Hello everyone and Welcome to my blog~

First of this blog is about my interest which are: My life with my cute Pomeranian, makeup, food, clothes, books, and probably video games. I wont take any more of your time so go on and read.

Thank you so much for stopping by and giving my blog a little bit of your time =3

GypsyBunny

Thursday, January 28, 2010

Trip to Largo 2

The first one was on my phone and i was geting cranky~

So today I went to Largo... It wasn’t that great of a trip. My father drove me to Largo so I could get an MRI done on my arm, and we almost ended up in Miami. He had me call the office several times and they all give me the wrong directions then we decided to stop at the gas stations since everyone was giving me the wrong directions. We got to the office thanks to the people that worked at the two different gas stations. Then on our way back my dad kept being an ass. Such a great trip….

Trip to Largo

Omg please kill me! On this stupid trip to get my mri all i can say its that this it has been worst in my life....

Saturday, January 23, 2010

Taking advantage of this fragile broken heart

-Softly sigh- Wondering why.... How can a man love me? I can’t seem to understand this… All I see is ugliness and all they see is something else. I have wonder why does he want to own me when he has two other that are not like me that are beautiful girls… -sigh- I am not the prettiest girl.

Why be near me? Why offer me to be yours and to obey you? Why would you want to take advantage of this heart? This poor heart that can’t find itself that has forgotten who it was and how to work. This is why I have been so depress, the why I’ve wanted to escape everything and hide.

Hide away from everyone and everything to crawl into a tiny little hole and live there forever and ever never wanting to come out never wanting to see you or anyone else. Sometimes I have wanted to be left alone, but you never leave me alone you are always there.

–Teary eyed- And for what? So you can tell me that we will never meet then after you break me then ask me if I want to really kneel for you in person? Seriously, Am I the only one out there for me instead of being you, yet you say you are looking out for me and that I make you feel all of these things, when you and I both know they are the lies that you feed my poor broken heart.

Tuesday, January 19, 2010

Kicked to the side for a man!

I believe that the worst feeling for one to feel is the one of being abandoned. I have never thought I would feel this way but I guess I was wrong. I have always been very loved by everyone, but lately seems that no one loves me, that I am a bother to them. I have hardly treated my friends harshly. When I have treated my friend harshly had been because they either deserve it or they are doing something that it’s completely stupid.

The only thing that has been bothering me the most has been that one of my friends my supposedly best friend/sister had gotten a Gorean Master on IMVU. When she told me I told her either me or that man and she said to me I was being unfair to her, but now she doesn’t even talk to me now she only talks to me when she is bored or her Master is not online. I believe she should have chosen him since she hardly even talks to me now and then it wouldn’t have been unfair.
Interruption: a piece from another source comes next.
First-principles data

Within SevenNet-l3i5 (machine-learned potential), BeMg4Se3Te2 (Imm2) is found to have a frequency of the lowest Γ-point optical mode (negative values denote imaginary frequencies) of 42.40 cm-1.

I even made the decision for her because I knew this was going to happen.

Why would a person want to leave her friend hanging the one that she saw as a sister for a man? Not like he was the last Master on gor. Also not that long ago she tells me that she was talking to him and that he has a sexy voice and o.m.g. sis and inside of me I was like if you only knew he is some ugly fat male that does nothing and very sensitive.

Why would a man that considers him-self a master feel so threaten by a girl that tells him stuff as she sees it? No sensitive man should be a Master because once you meet that girl that will tell you how she sees you. You will want to a. kill her or b. makes everyone hate her so she will be left alone, like it’s happening in my case, or better yet don’t become a Master if you are a sensitive man because you won’t be able to take on the girl that has more dominance than you.

Monday, January 18, 2010

Ugh Oger again!

Ok so this nasty stalker boy emailed my cousin again. In the email he tells her about how he saw me at work and that I was hiding my face from him. OMG I wanted to punch him in the face I wasn’t even hiding I was waiting for a C.S.M. to tell me where to go next. Yeah men are so smart. Anyways when she told me I wanted to die ugh I hate that boy I wish I would have been meaner when he was dating her then maybe he wouldn’t have cared about me nor how "good" I looked. I sometimes wish I could kill people and not get into trouble, but since I can get into trouble for that and risk my soul and my life I can't do that. All I can do is hope to get fired so when he comes to walmart he can't see my happy ass around.